1. Colin, you recently submitted an abstract of a report to the Carnegie Foundation on the Advancement of Teaching and to its Foundation for International Peace. You must believe you can offer them a proposal of immense importance! What exactly have you submitted, and what do you hope to accomplish by it?

What I have to offer is a path to international peace that children and young people everywhere will want to follow for themselves. The abstract suggests:

  1. that a new species has evolved from homo sapiens. I have named this emergent species homo aeternens;
  1. that homo sapiens lives in a constant present, learning knowledge as habits of belief, responding to challenge to these habits of belief, which it calls ‘facts’, with fear, anger, ultimately with violence;
  1. in contrast homo aeternens is alone in thinking into the future, of assessing alternative ideas and of possible outcomes;
  1. this ability is potentially active in all modern people, and is essential for the healthy democracy;
  1. inventors, explorer, historic innovators of all kinds, are examples of homo aeternens: homo sapiens cannot invent anything new;
  1. that the flowering of homo aeternens thinking in classical Greece necessitated the creation of ‘mathematical’ arguments and later scientific methodologies;
  1. that the essential social value of mathematics is in helping children to recognise thinking typical of homo sapiens or of homo aeternens;
  1. the classroom demonstration and method to achieve this
  1. the possible improvement to social stability and world peace consequent on popularising these concepts, helping young people everywhere to recognise the importance of both kinds of typical thinking and behaviour;
  1. its basis in scientifically established brain function.

2. Colin, I did ask you to be concise in your responses. But this is too concise! Where did you get these ideas!

I guess everyone knows that Isaac Newton saw an apple fall from a tree and discovered gravity. How many millions must have seen that, or something very similar, and did not think: ‘Hmm. That’s funny!’
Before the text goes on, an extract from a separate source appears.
{"compound": "Hf2Mn3Fe", "space_group": "R-3m", "method": "r²SCAN", "net magnetic moment μ [μB/atom]": 0.85}
{"compound": "trigonal CoCu", "space_group": "P-3m1", "system": "P = 10 GPa", "method": "r2SCAN+rVV10", "net magnetic moment μ [μB/atom]": 0.88}
{"compound": "Pb6SSeTe4", "space_group": "Cm", "method": "r2SCAN+rVV10", "ΔHf [eV per atom]": -0.55}
{"compound": "monoclinic ScHf2NbC4", "space_group": "P2/m", "method": "AM05", "density of states within about 0.2 eV of the Fermi energy [states/eV per atom]": 0.165}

We don’t find it mysterious now, of course. We say: ‘Ahh, gravity!’ It took an Isaac Newton to turn a simple observation into a major discovery.

3. And yours is?

It also started with an equally simple observation; but many years passed before I realised its nearly universal importance. I had been teaching mathematics for just a few years when I heard a young pupil telling a neighbour how to solve a particular problem: “You do this; and then you do that; and then you cross this out; and double everything … “

I realised, with dismay, that no matter how carefully I had explained the reasons for what they were doing, they were learning mathematics far more simply as habits: ‘You do this, and do that, dadah, dadah, dadah .. and that’s the answer.’

This is good enough to pass exams, at least the early exams. But I did not want my pupils only to pass exams. I wanted them to think!”
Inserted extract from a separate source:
Computed values

When the reaction [C4H9S]* + AlMe3 → Me* + [C4H9S]AlMe2 (AlMe3 = trimethylaluminium) at a full inhibitor layer of butanethiol (bound by BuSH → C4H9S* + ½ H2; 6.1 per nm²), less one molecule per cell, on clean Cu(111) (lateral cell area: 1.48 nm²) is calculated with r2SCAN+rVV10, the net Bader charge of the reacting Cu atom at the TS is 0.14 e, the net Bader charge of the reacting S atom at the TS is -0.56 e, the net Bader charge of the reacting Al atom at the TS is 2.26 e and the net Bader charge of the reacting C atom at the TS is -0.38 e.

4. And how did you do this?

Let me ask your readers to pretend that they are eleven year-olds, and in my class for the first time.

“Clench your fists together,” I told would tell them. “And hold them in front of your face.”

They would all obey; and they would then be invariably astonished when I explained: “What you have in front of you is almost exactly the shape, and size, of your brain. Try it on yourself. Try it on your neighbour. You see, it fits!”

A famous neuroscientist that I had consulted told me that he and his colleagues no longer believed in exact left-right brain specialisation: “But you can tell your pupils. It will be true enough for them.”

So, I would tell them: “Your right fist is the right side of your brain. It has evolved mainly to learn habits: to ride a bike, swim, get dressed. It learns language as habit; manners as habit; identity as habit. But it will never understand why any particular habit is not useful anymore!”

“To understand why a habit works – or, even more important, if it doesn’t work – you need the left side of your brain. This is the side of your brain that can talk, and can ask questions. Learning useful habits is good. Your right brain can store an immense number of habits, many essential for survival. But habits of belief are not knowledge. If, in another few years, you are all still understanding mathematics only as a collection of habit, you will fail.

And the hardest part is that you will not understand why! From now on, with me in these lessons, you are all going to be using the right side of your brain AND the left side to understand mathematics: by hearing simple sentences in your textbooks being read by one of you aloud; by each of you deciding, just for yourself, what you have heard means; by listening to the other’s ideas of what it means; then deciding together which is best. You can disagree as much as you as you like: provided, only, that you wait until I ask your opinion; and provided no one – and I mean NO ONE – loses their temper.

Got that last bit? Good. Now, open your maths books, and we’ll start!”

5. And this works?

It’s magic. It makes learning math enjoyable for everyone; they all get engaged; they learn to think, to listen, to argue; above all, they learn to listen thoughtfully, and to change their minds.

6. But you haven’t explained these homo aeternens people. Nor why learning math like this connects with democracy!

But this IS democracy. This is their first experience of democracy. Once they have learned how powerful is getting agreement through discussion; not from being told what to think, but so that they can all work together, they will never forget it.

Here, too, I worried at first that I might be too far out on a limb. Everyone knows that the Ancient Greeks created mathematics. But could they all have argued about mathematics? This didn’t seem very likely. Most were like us.

An eminent historian rescued me from this anxiety by explaining that this was exactly how mathematics began. It began as a very special kind of argument, for ordinary people.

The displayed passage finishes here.